Chapter 7 Cheat Sheet - Transactions
One-Line Summaries
| Concept | One-Liner |
|---|---|
| Atomicity | All-or-nothing: transaction commits fully or rolls back entirely |
| Consistency | Application invariants hold (app’s responsibility, not DB’s) |
| Isolation | Concurrent transactions behave as if they ran serially |
| Durability | Committed data persists through crashes |
| Read Committed | No dirty reads/writes; most DBs’ default minimum level |
| Snapshot Isolation | Each transaction sees consistent snapshot; MVCC-based |
| Serializable | Strongest isolation; results identical to serial execution |
| MVCC | Multi-Version Concurrency Control — readers don’t block writers |
| 2PL | Two-Phase Locking — writers block readers; slow but strong |
| SSI | Serializable Snapshot Isolation — optimistic, detects conflicts at commit |
| Write skew | Two transactions each read, each write validly, but together violate invariant |
Isolation Level Comparison
| Level | Dirty Read | Non-Repeatable Read | Phantom Read | Write Skew | Lost Update |
|---|---|---|---|---|---|
| Read Uncommitted | ❌ Possible | ❌ Possible | ❌ Possible | ❌ Possible | ❌ Possible |
| Read Committed | ✅ Prevented | ❌ Possible | ❌ Possible | ❌ Possible | ❌ Possible |
| Snapshot Isolation | ✅ Prevented | ✅ Prevented | ❌ Possible | ❌ Possible | ✅ Prevented* |
| Serializable (2PL) | ✅ Prevented | ✅ Prevented | ✅ Prevented | ✅ Prevented | ✅ Prevented |
| Serializable (SSI) | ✅ Prevented | ✅ Prevented | ✅ Prevented | ✅ Prevented | ✅ Prevented |
*Snapshot isolation prevents lost updates via automatic detection (PostgreSQL) but not all DBs do this
Concurrency Bugs Explained
Dirty Read:
Txn A: WRITE x=2 (not yet committed)
Txn B: READ x → sees 2 (dirty!)
Txn A: ROLLBACK
Txn B: used a value that never existed
Dirty Write:
Txn A: WRITE invoice (uncommitted)
Txn B: WRITE invoice address (overwrites A's uncommitted write!)
Txn A: COMMIT (incorrect invoice address)

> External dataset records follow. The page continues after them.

DFT results

At the r2SCAN level, a neutral Ge vacancy (V_Ge) (next to 1 Ge and 3 Si) in SnGe4Si9 (space group R3m, No. 160) (42-atom cell) shows a mean outward relaxation of the nearest neighbours around the defect of -0.609 angstrom and a maximum displacement of a host atom from its unrelaxed position of 2.285 angstrom.
According to r2SCAN, a neutral Ca vacancy in Ca3La5Se8 (space group R-3m) (32-atom cell) has a mean outward relaxation of the nearest neighbours around the defect of 0.066 angstrom and a maximum displacement of a host atom from its unrelaxed position of 0.069 angstrom.
According to PBEsol, a neutral Sn vacancy (V_Sn) (next to 2 Ge and 2 Si) in Sn3GeSi2 (space group I-4m2, No. 119) (30-atom cell) has a mean outward relaxation of the nearest neighbours around the defect of -0.573 angstrom and a maximum displacement of a host atom from its unrelaxed position of 0.727 angstrom.
According to r2SCAN, a neutral Hg vacancy (V_Hg) (site 1 of 2) in Cd2HgSeTe2 (space group P3m1, No. 156) (36-atom cell) has a mean outward relaxation of the nearest neighbours around the defect of -0.281 angstrom and a maximum displacement of a host atom from its unrelaxed position of 0.286 angstrom.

Calculated properties

[PET-OMAD-S (machine-learned potential)] β-plumbic oxide (remark: without LO-TO splitting): highest phonon wavenumber at q = 0 (without LO–TO splitting) = 597 cm^-1; vs measured: highest zone-centre phonon 653 cm⁻¹ (Raman)
[DFT-r2SCAN] ScIn3Ga2N6 (P3m1) (remark: without LO-TO splitting): highest phonon wavenumber at q = 0 (without LO–TO splitting) = 696 cm^-1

Calculated properties

At the DFT (LDA) level, Mn$_{4}$GaC$_{2}$As (space group P$\bar{6}$m2, hexagonal) (pressurized to 3 GPa) shows a net spin moment of 0.79 μ_B/atom.
At the DFT-PBEsol level, MgCo$_{2}$ (space group Fd$\bar{3}$m, cubic) (parallel (FM) spin order) shows a net spin moment of 0.92 μ_B/atom.
At the DFT-PBEsol level, AuMnS$_{2}$ (space group C2/c, monoclinic) (cell parameters taken from AuCoS$_{2}$) shows a net spin moment of 0.50 μ_B/atom.
At the TASK level, Mn2SbN (space group P-6m2) (remark: not the ground state) shows a net spin moment of 2.35 μ_B/atom.
At the r2SCAN-L level, TiIn$_{2}$AlO$_{6}$ (space group R3, rhombohedral) (ε$_{biax}$ = +1% in the (0001) plane) shows a net spin moment of 0.09 μ_B/atom.
According to DFT (r2SCAN), GdCoPb$_{5}$ (space group P4/mmm, tetragonal) has a net spin moment of 1.20 μ_B/atom.
According to optPBE-vdW, CaCo2P2 (space group I4/mmm) has a net spin moment of 0.23 μ_B/atom.
At the hybrid DFT (HSE06) level, SrMnNiGe2 (space group C2) shows a net spin moment of 0.90 μ_B/atom.
According to DFT-PBEsol, Fe14AlPb (space group Cmmm) (on the lattice of Fe14AlGe) has a net spin moment of 1.74 μ_B/atom.
According to r2SCAN+D3(BJ), SnV$_{2}$S$_{5}$Te (space group P3m1, trigonal) (ε$_{biax}$ = +1.5% in the (0001) plane) has a net spin moment of 0.22 μ_B/atom.
According to DFT-PBEsol, cobalt(II) oxide (space group P6$_{3}$mc, hexagonal) (remark: not the ground state; doubtful) has a net spin moment of 0.56 μ_B/atom.
At the BEEF-vdW level, ZrNbMn$_{2}$ (space group I4$_{1}$/amd, tetragonal) (collinear AFM, moments changing sign from one (110) plane to the next) shows a net spin moment of 0.00 μ_B/atom.
According to SCAN+rVV10, Zr4Co3NiSi4 (space group I-42m) (+1.5% biaxial strain in the (001) plane) has a net spin moment of 0.25 μ_B/atom.
At the PBEsol+SOC level, Mn$_{3}$GeSn$_{2}$ (space group P6/mmm, hexagonal) (ferromagnetically ordered) shows a net spin moment of 1.14 μ_B/atom.
At the optB88-vdW level, TiMnTe$_{4}$ (space group C2/m, monoclinic) (pressurized to 6 GPa) shows a net spin moment of 0.51 μ_B/atom.
According to AM05, La$_{6}$FeBi$_{2}$ (space group P$\bar{6}$2m, hexagonal) has a net spin moment of 0.07 μ_B/atom.
At the DFT (r2SCAN) level, ZrCr$_{2}$MnO$_{8}$ (space group Cm, monoclinic) shows a net spin moment of 0.58 μ_B/atom.
According to DFT-PBEsol, trirutile copper(II) tantalate (uniaxially strained by -4.5% along [110], zero transverse strain) has a net spin moment of 0.11 μ_B/atom.
According to hybrid DFT (HSE06), NiTa2Cl12 (space group P-1) (-3.6% uniaxial strain along [100], other dimensions held) has a net spin moment of 0.13 μ_B/atom.
At the hybrid DFT (HSE06) level, Na$_{2}$MnF$_{6}$ (space group C2/m, monoclinic) (cell parameters taken from Ag$_{2}$MnF$_{6}$) shows a net spin moment of 0.33 μ_B/atom.
According to vdW-DF2, MnN2Se2 (space group P-3m1) (+1.5% biaxial strain in the (0001) plane) has a net spin moment of 0.58 μ_B/atom.
At the DFT (r2SCAN) level, Hf$_{5}$MoCo$_{4}$ (space group P4/mmm, tetragonal) shows a net spin moment of 0.33 μ_B/atom.
At the PBE0 level, RbFeGaF6 (space group P312) shows a net spin moment of 0.44 μ_B/atom.
According to HSE06+D3(BJ), Hf$_{2}$VSe$_{4}$Te$_{2}$ (space group C2/m, monoclinic) has a net spin moment of 0.18 μ_B/atom.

rutile TiO2 (P42/mnm), at 4.5 GPa by rigid-ion Morse (force field) => lowest optical phonon at the zone centre (negative if imaginary) 219.5 cm⁻¹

PBEsol run on rhenium molybdenum tungsten sulfide (ReMoW2S8), two-dimensional crystal (remark: doubtful: the cell and its end members may not have kept one structure) finished: energy of mixing from MoWS4 and ReWS4 as such sheets = 3.485 meV/atom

First-principles data

Q: What does DFT-r2SCAN give for SrBi2O6 [P-31m]?
A: The static dielectric constant is 10.8.

Task: estimate the r2SCAN+D3(BJ) result for MgSe (magnesium selenide) [P42/mnm] (-0.8% biaxial strain in the (100) plane).
Answer: static dielectric constant 6.4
According to r²SCAN, a complex of As at the Si position and the O interstitial in 4H-SiC (polytype 4H, defect charge +1, positions: Si (4-fold C coordination, 1.88-1.89 Å) and C (4-fold Si coordination, 1.88-1.90 Å)) has a Bader charge of one C atom 2.8 Å from the defect center of -2.75 e, a Bader charge of one C atom 2.9 Å from the defect center of -2.26 e, a Bader charge of one C atom 3.0 Å from the defect center of -2.70 e, a Bader charge of one Si atom 3.0 Å from the defect center of 2.73 e, a Bader charge of one Si atom 3.2 Å from the defect center of 2.73 e and a Bader charge of one C atom 3.5 Å from the defect center of -2.71 e.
At the PBE level, the point defect V_{Ti}[0] in titanium mononitride (simulation box of 32 atoms) shows a density of states within about 0.4 eV of the Fermi energy of 0.412 states/eV per atom. At the vdW-DF-cx level, the point defect P_{Ge} in Si2CGe [Pmc21] (dopant: P, 25%) shows a density of states within about 0.4 eV of the Fermi energy of 0.173 states/eV per atom. According to WC, the point defect In_{Ti} (site 2 of 2) in NbTi3O8 [Cmmm] (1 out of 6) has a density of states within about 0.4 eV of the Fermi energy of 0.397 states/eV per atom. According to SCAN, the point defect S_{As} in InGaNAs [P3m1] (dopant: S, 25%) has a density of states within about 0.4 eV of the Fermi energy of 0.215 states/eV per atom. At the AM05 level, Ru9Hg3B2C [P-3m1] shows a density of states within about 0.4 eV of the Fermi energy of 1.258 states/eV per atom, a spin polarisation near the Fermi level of -2.44 % and a largest single-site spin moment (m_max) of 0.095 μ_B. According to PBEsol, the point defect Sn_{Si} in Zr4Co7Si6 [Im-3m] (dopant: Sn, 16.7%) has a density of states within about 0.4 eV of the Fermi energy of 0.417 states/eV per atom. According to r2SCAN, Cu2TlSe2 [I4/mmm] has a density of states within about 0.4 eV of the Fermi energy of 0.486 states/eV per atom. At the PBEsol level, the point defect S_{P} (next to 6 Ru and 3 Sc) in ScRuP [P-62m] (dopant: S, 16.7%) shows a density of states within about 0.4 eV of the Fermi energy of 0.432 states/eV per atom. According to GFN1-xTB (tight binding), In substituting for Ti in TiPtS4 [P-3m1] (1 in 4) (remark: doubtful: it relaxed to a cell whose proportions differ from the given one's by over 8%) has a density of states within about 0.4 eV of the Fermi energy of 0.622 states/eV per atom. According to r2SCAN, a neutral Cu-on-Au antisite in AuCuSn2 [P-6m2] (32-atom cell) (remark: doubtful) has a density of states within about 0.4 eV of the Fermi energy of 0.299 states/eV per atom. According to PBE, the point defect P_{Si} in Si4GeC3 [P-43m] (dopant: P, 25%) has a density of states within about 0.4 eV of the Fermi energy of 0.145 states/eV per atom. According to PBE, Nb3TiO8 [Cmmm] has a density of states within about 0.4 eV of the Fermi energy of 0.519 states/eV per atom.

Non-Repeatable Read (Read Skew):
Txn A: READ balance=500
Txn B: UPDATE balance=0, COMMIT
Txn A: READ balance=0 (different value in same transaction!)
Lost Update:
Txn A: READ counter=5
Txn B: READ counter=5
Txn A: WRITE counter=6 (5+1)
Txn B: WRITE counter=6 (5+1, should be 7!)
Txn A's update is LOST
Write Skew:
Invariant: at least 2 doctors on call
Txn A (Dr. Alice): READ count=2 → ok to go off-call → DELETE alice
Txn B (Dr. Bob): READ count=2 → ok to go off-call → DELETE bob
COMMIT both → count=0 (invariant violated!)
Phantom Read:
Txn A: SELECT * WHERE room=101 AND date='2026-04-01' → 0 rows
Txn B: INSERT booking(room=101, date='2026-04-01'), COMMIT
Txn A: INSERT booking(room=101, date='2026-04-01') → double booking!
Lost Update Solutions
1. Atomic DB operations (best):
❌ read v=5, v=v+1, write v=6
✅ UPDATE counter SET value = value + 1 WHERE id = X
2. SELECT FOR UPDATE (explicit lock):
BEGIN;
SELECT balance FROM accounts WHERE id=1 FOR UPDATE; ← acquires lock
UPDATE accounts SET balance = balance - 100 WHERE id=1;
COMMIT; ← releases lock
3. Compare-and-Set (optimistic):
UPDATE wiki SET content = 'new' WHERE content = 'old';
← Fails if content changed since we read it; app retries
4. Automatic detection (PostgreSQL snapshot isolation):
Database detects lost update pattern → aborts one transaction
Three Approaches to Serializability
1. Actual Serial Execution (VoltDB, Redis)
──────────────────────────────────────
Execute one transaction at a time, single thread
✅ Truly serializable, simple
❌ Limited by single CPU core throughput
Requires: all data in RAM, transactions as short stored procedures
2. Two-Phase Locking (2PL)
────────────────────────
Expanding phase: acquire locks (shared for reads, exclusive for writes)
Shrinking phase: release all locks at commit
Writers block readers; readers block writers
✅ Strong guarantees, prevents all anomalies
❌ Much slower (lock contention), deadlocks possible
❌ Predicate locks needed for phantoms (expensive)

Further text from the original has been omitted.